The tax of 2.5 cents per kilometre for pure electric vehicles and 2.0 cents per kilometre for plug-in hybrid vehicles was announced by the Victorian Treasurer ahead of this week’s state budget, and will come into force in July 2021.
An electric vehicle owner who travels 15,000km per year will be charged $375 on top of their annual registration fee, while plug-in hybrid owners will pay an extra $300 per year.
Although the estimated $30 million the tax will raise annually won’t be funnelled directly into electric vehicle infrastructure, the Treasurer said $45 million will be set aside in the budget to boost take-up of hybrid, plug-in hybrid, and electric vehicles.
Chairman of the Electric Vehicle Council of Australia, Behyad Jafari, described Victoria’s tax as a “shameful abdication of Victoria’s intention to reduce emissions”.
South Australia’s proposed charge will include a fixed component, similar to current registration charging, and a variable charge based on distance travelled.

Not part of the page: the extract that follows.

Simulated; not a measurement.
{"formula": "KNbO(P2O7)", "space_group": "P2_1/c", "property": "band gap", "method": {"name": "HSE06, without phonons or spin–orbit coupling, but for the values that name the coupling", "program": "dft"}, "notes": ["The remaining notes are on the crystal's structure and ground state.", "A real form can lie above another if it is made at high pressure or temperature. DFT can also misrank two forms, as r²SCAN puts rutile above anatase, and hcp Co above bcc."], "caution": "The crystal's structure or ground state is in some doubt; see the notes after the results.", "structure": {"cell": {"a": 5.174, "b": 11.831, "c": 12.78, "beta": 113.04}, "sites": [["K", "4e", 0.1742, 0.1351, 0.4447], ["Nb", "4e", 0.4124, 0.1229, 0.1701], ["P", "4e", 0.1086, 0.6898, 0.8506], ["P", "4e", 0.1131, 0.0626, 0.8637], ["O", "4e", 0.0611, 0.1724, 0.7848], ["O", "4e", 0.0636, 0.2186, 0.1203], ["O", "4e", 0.1344, 0.5835, 0.9145], ["O", "4e", 0.177, 0.517, 0.6543], ["O", "4e", 0.2622, 0.5239, 0.3179], ["O", "4e", 0.2805, 0.1046, 0.9806], ["O", "4e", 0.3903, 0.7411, 0.8622], ["O", "4e", 0.4833, 0.6443, 0.186]], "relaxed_in": "r²SCAN", "starting_structure": "a measured one from the Crystallography Open Database"}, "values": {"band_gap_eV": 5.19, "gap_type": "direct", "valence_top_at": "Γ", "conduction_bottom_at": "Γ", "least_direct_gap_eV": 5.19, "band_gap_with_spin_orbit_eV": 5.19}, "ground_state": {"method": "r²SCAN", "program": "dft", "energy_above_hull_meV_per_atom": 8, "band_gap_eV": 3.96, "magnetic_order": "none"}, "notes_on_the_results": {"notes": ["Spin–orbit coupling doesn't change the gap in r²SCAN on this structure, and so is taken not to change HSE06's.", "The remaining notes are on the crystal's structure and ground state.", "The crystal lies 8 meV per atom above another structure of this formula, one from OQMD in space group C2/m."], "on_the_method": {"known_error": "In our tests on 35 oxides of early transition metals to which it gave over 4 eV, HSE06's gap was always wider than the measured one, mostly an edge of absorption, by 1.0 eV on average."}}, "run_times": {"this_property": ["HSE06 single point with band energies (48 atoms, 8 k-points, bands at 5 k-points): 41 s on 32 vCPUs (AMD EPYC).", "r²SCAN+SOC single point with band energies (48 atoms, 12 k-points, with a search for the band edges over many further k-points): 39 s on 16 vCPUs (AMD EPYC).", "Together these used 32 vCPU-minutes.", "Of these, the runs added for a study of the band edges with spin–orbit coupling (methods run: r²SCAN+SOC) used 10 vCPU-minutes.", "A calculation may also rest on runs that weren't added for it."]}}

The proposal has been widely criticised, with chief executive of the peak body for carmakers in Australia, Tony Weber, describing it as “beyond belief”.
“We believe this charge will make South Australia the only jurisdiction in the world that actually opposes the uptake of low and zero emission vehicles,” Mr Weber added.
As state governments in Victoria, South Australia, and New South Wales have moved to tax electric vehicle owners, the Australian Capital Territory (ACT) has positioned itself as the friendliest jurisdiction in the nation for EV buyers.
It recently announced an ambitious target to sell only zero-emissions new vehicles by 2030.